Rolling hills and gentle breezes, I have never forgotten that aphorism, tell it to myself all the time when I get bogged down in some particularly discouraging work. I once even shared it with three hundred publishing industry sales reps at a meeting banquet one evening about twenty years ago. Thank you, Gary.
Gary Womack was born in Central Point in February. 1940. His father was founder of the contract tree planting business. Independent contractors to timber industry owners are called “Gyppos,” often working for a combination of fixed fee and piece work. For reforestation tree planting the Womack enterprise provided the labor paid at piece work rates and the skill to hire, train and manage the work force in an efficient way. During the time I worked for Gary he followed a seasonal migration from first Mendocino County and Masonite corporation land, north into Humboldt and Del Norte counties, then the Cascades and back to the High Sierras after the snowpack melted each June. For several years Tom English followed Gary to work many of those sites in Oregon and California, often visiting the family at their Central Point homestead.
When I worked for Gary his whole family was engaged in managing the business. His mother did the book keeping its daily operations records, trees planted, wages, etc.

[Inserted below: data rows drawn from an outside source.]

| Crystal | Space group | Case | Functional | Result |
|---|---|---|---|---|
| Ho2Sn2O7 | Fd-3m | - | r²SCAN | density 8.13 g/cm³; energy above competing phases -59 meV/atom |
| orthorhombic Cs₂SiAs₂ | Ibam, No. 72 | - | r²SCAN | density 4.08 g/cm³; energy above competing phases -99 meV/atom; cohesive energy 2.96 eV/atom |
| tetragonal barium tungsten oxide | - | - | strained cells' stresses (r2SCAN+U) | longitudinal modulus, as AMSET was given it 98 GPa |
| SrAl4O7 | C2/c | - | Boltzmann equation in r2SCAN | share of the lattice thermal conductivity that is tunnelling between modes at 600 K by the Boltzmann equation in r2SCAN 19.00 %; ratio of the best direction's lattice thermal conductivity to the worst's at 600 K by the Boltzmann equation in r2SCAN 1.55; lattice thermal conductivity in its worst direction at 600 K by the Boltzmann equation in r2SCAN 3.83 W/(m K); mean width of the phonons, as a share of their frequency, at 600 K by the Boltzmann equation in r2SCAN 2.40 %; mean lattice thermal conductivity in r2SCAN at 600 K 4.6 W/(m K) |
| monoclinic Zr₄N₅ | C2/m, No. 12 | - | linear response in r2SCAN | electron-phonon coupling λ 0.67 |
| orthorhombic Al₅As₃S₃ | Pmm2, No. 25 | (132)-oriented surface | r²SCAN | surface energy 0.77 J/m² |
| monoclinic ordered Zr₀.₅Ti₂.₅N₂ | C2/m, No. 12 | (112̄)-oriented surface | r²SCAN | surface energy 1.70 J/m² |
| SrCu2O2 | I41/amd | - | PBE0 | static permittivity 13.7 |
| Ba3CrS5 | P63/mcm | - | r2SCAN, with independent particles | film's extinction coefficient k at 365 nm 0.77; film's refractive index n at 365 nm 2.79 |
| fcc lanthanum metal | - | (311)-oriented surface | r²SCAN | surface energy 0.80 J/m² |
| orthorhombic NaYIrO₄ | Amm2, No. 38 | - | r2SCAN, with independent particles | film's extinction coefficient k at 365 nm 0.35; film's refractive index n at 365 nm 2.41 |
| orthorhombic Li₂Pd₂Ge | Immm, No. 71 | NM calculation | r²SCAN | volume 15.8 Å³ per atom |
| orthorhombic La₄PtSe₃ | Cmmm, No. 65 | - | r2SCAN+rVV10 | shear modulus 32 GPa; Young's modulus 84 GPa |
| Hf6RePb2 | P-62m | (10-10) surface | r2SCAN+rVV10 | surface energy 1.58 J/m² |
| ScGa2 | Imma | - | r²SCAN | phonon-limited resistivity at 300 K along the best direction in r2SCAN, with any correction for spin-orbit coupling 21.11 μΩ cm |
| rhombohedral Mg₃In₂S₆ | R3, No. 146 | - | GGA-PBEsol | shear modulus 15 GPa; Young's modulus 40 GPa |
| monoclinic Ga₄V₂O₉ | C2/m, No. 12 | - | r²SCAN | energy of formation -2.26 eV per atom |
| HfVO4 | C2/m | - | r2SCAN+DMFT at 600 K with no U on the anions | photon energy at which an insulator's absorption reaches 5 per μm by DMFT 3.8 eV; solar absorptance of an insulator's 200 nm film by DMFT 27 %; absorption coefficient at 633 nm by DMFT 1.1 per μm; reflectance at 633 nm by DMFT 13 % |
| hexagonal Ti₆AlGe | P6̄m2, No. 187 | - | linear response in r2SCAN | electron-phonon coupling λ 0.47 |
| Cd4Te3Se | Pmm2 | - | r²SCAN | volume 33.5 Å³ per atom |
| triclinic ZnSnF₄ | P1̄, No. 2 | - | r2SCAN's bands fitted to HSE06's (with spin-orbit coupling) | band gap of the bands used, in HSE06 with spin-orbit coupling 4.43 eV |
| orthorhombic Ni₃Rh₅ | Cmmm, No. 65 | - | GGA-PBEsol | energy of formation 0.06 eV per atom |
| matlockite (lead chloride fluoride) | P4/nmm, No. 129 | - | r²SCAN | bulk modulus 54 GPa |
| orthorhombic AuSi | Cmcm, No. 63 | (010)-oriented surface | r²SCAN | work function 4.31 eV |
| monoclinic FeSiB | C2/m, No. 12 | - | r²SCAN | mean ε2 of the transitions between bands from 800 to 2500 nm 13.0; mean absorption of a small sphere in water from 700 to 1350 nm 2.68 μm² per μm³; mean absorption of a small sphere in water from 400 to 700 nm 8.8 μm² per μm³ |
| 3R-CuRhO₂ | - | - | r2SCAN+U | shear modulus 46 GPa; Young's modulus 127 GPa |
| ZnInPS | R3m | - | HSE | computed least direct gap 1.70 eV |
| Cu2CdSiTeS3 | Pmn21 | - | MPB, on r2SCAN with the gap of HSE06 | least pitch of two waveguides at 1310 nm 1191 nm |
| rhombohedral Ho₂RuZn₃ | R3̄m, No. 166 | (022̄1)-oriented surface | r²SCAN | surface energy 1.35 J/m² |
| orthorhombic ordered Sn₀.₇₅Ge₀.₂₅O₂ | Immm, No. 71 | - | r²SCAN | density 6.77 g/cm³; energy above competing phases 35 meV/atom; cohesive energy 4.85 eV/atom |
| FeNiSb | F-43m | - | r²SCAN | density 7.94 g/cm³; energy above competing phases 108 meV/atom; cohesive energy 4.00 eV/atom; states at Fermi level 0.09 per eV per atom |
| monoclinic Cs₂SiSe₃ | C2/m, No. 12 | - | r2SCAN+rVV10 | net moment 0.00 μB per atom |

His wife Josie cooked for the family and did occasional work moving seedling inventory from the greenhouse to the woods, his daughter assisted in both areas. Son Seedy and nephew Harold were crew bosses, along with Tom English, the non-family-member boss. Today, about seventy years after the business’s founding, the third generation Womacks are running the business, the fourth playing various roles on the planting team.
The reader may wonder how I can reliably report on the Womack tree planting enterprise over forty years after I retired from “rolling hills and gentle breezes” and last saw the family. First, Tom English and I talk about them from time to time sharing the rich memories of the experience of being their employees. Then two weeks ago, on a dark windy night just before bedtime in Navarro, it was trying to rain, the phone rings and it’s Samantha Hall, born Womack, Gary’s daughter, my friend Rick’s wife. Samantha was kind enough to phone me to say her Dad had passed on earlier that week. And before I knew it she and I, then husband Rick and I, had reminisced together about this great man for an hour. Thank you, Gary Womack for being part of my life in Anderson Valley and sharing with me by example and anecdote how to be a high standard, fair, kind boss to us doing the back-breaking manual labor restoring the redwood and fir forests of Mendocino County. In his spirit I have also been planting trees annually on my place since 1976 and have restored the redwoods on every acre of my ranch where the old trees once stood. Farewell, my mentor.
(Thank you Tom English, Samantha Womack Hall and Rick Hall for your contribution to this story.)
My guess is Gary Womack had done the job he was supervising. He had been an employee, even though it had been in his family business. This gave him the knowledge of what employees experience, and made him a better boss. He didn’t go to business school, and that’s a good thing.
In a world full of trumpery (even with DJT mostly gone), it’s encouraging to read about Gary and to be reminded of the persistence of decency and what it looks like. Thank you, Brad Wiley.